◆ **PROBLEM TO SOLVE**
Write out again the entries from the first line to the line that includes "13.57 Å³/atom (diffraction) |", keeping both of those lines.

+ + + +

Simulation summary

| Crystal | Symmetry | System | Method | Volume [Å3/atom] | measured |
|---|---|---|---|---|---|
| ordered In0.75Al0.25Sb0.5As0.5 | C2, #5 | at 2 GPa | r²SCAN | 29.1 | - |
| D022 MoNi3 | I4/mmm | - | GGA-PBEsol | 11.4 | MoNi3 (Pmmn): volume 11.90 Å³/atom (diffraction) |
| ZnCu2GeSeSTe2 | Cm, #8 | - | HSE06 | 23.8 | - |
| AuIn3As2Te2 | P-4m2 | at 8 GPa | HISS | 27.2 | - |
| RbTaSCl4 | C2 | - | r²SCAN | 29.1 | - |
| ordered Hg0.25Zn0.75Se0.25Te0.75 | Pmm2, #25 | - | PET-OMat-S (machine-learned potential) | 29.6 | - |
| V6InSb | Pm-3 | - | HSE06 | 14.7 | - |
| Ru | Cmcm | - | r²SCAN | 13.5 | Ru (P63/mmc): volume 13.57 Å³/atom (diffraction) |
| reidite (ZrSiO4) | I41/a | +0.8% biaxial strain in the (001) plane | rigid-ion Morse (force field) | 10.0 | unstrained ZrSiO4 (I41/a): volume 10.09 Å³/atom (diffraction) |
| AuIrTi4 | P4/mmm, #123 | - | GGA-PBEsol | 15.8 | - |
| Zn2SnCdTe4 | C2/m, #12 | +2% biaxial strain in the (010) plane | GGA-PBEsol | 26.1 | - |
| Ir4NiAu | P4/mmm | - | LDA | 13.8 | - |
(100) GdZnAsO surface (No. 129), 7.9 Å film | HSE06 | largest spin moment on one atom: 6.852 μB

+ + + +

◆ **EXPECTED OUTPUT**
Simulation summary

| Crystal | Symmetry | System | Method | Volume [Å3/atom] | measured |
|---|---|---|---|---|---|
| ordered In0.75Al0.25Sb0.5As0.5 | C2, #5 | at 2 GPa | r²SCAN | 29.1 | - |
| D022 MoNi3 | I4/mmm | - | GGA-PBEsol | 11.4 | MoNi3 (Pmmn): volume 11.90 Å³/atom (diffraction) |
| ZnCu2GeSeSTe2 | Cm, #8 | - | HSE06 | 23.8 | - |
| AuIn3As2Te2 | P-4m2 | at 8 GPa | HISS | 27.2 | - |
| RbTaSCl4 | C2 | - | r²SCAN | 29.1 | - |
| ordered Hg0.25Zn0.75Se0.25Te0.75 | Pmm2, #25 | - | PET-OMat-S (machine-learned potential) | 29.6 | - |
| V6InSb | Pm-3 | - | HSE06 | 14.7 | - |
| Ru | Cmcm | - | r²SCAN | 13.5 | Ru (P63/mmc): volume 13.57 Å³/atom (diffraction) |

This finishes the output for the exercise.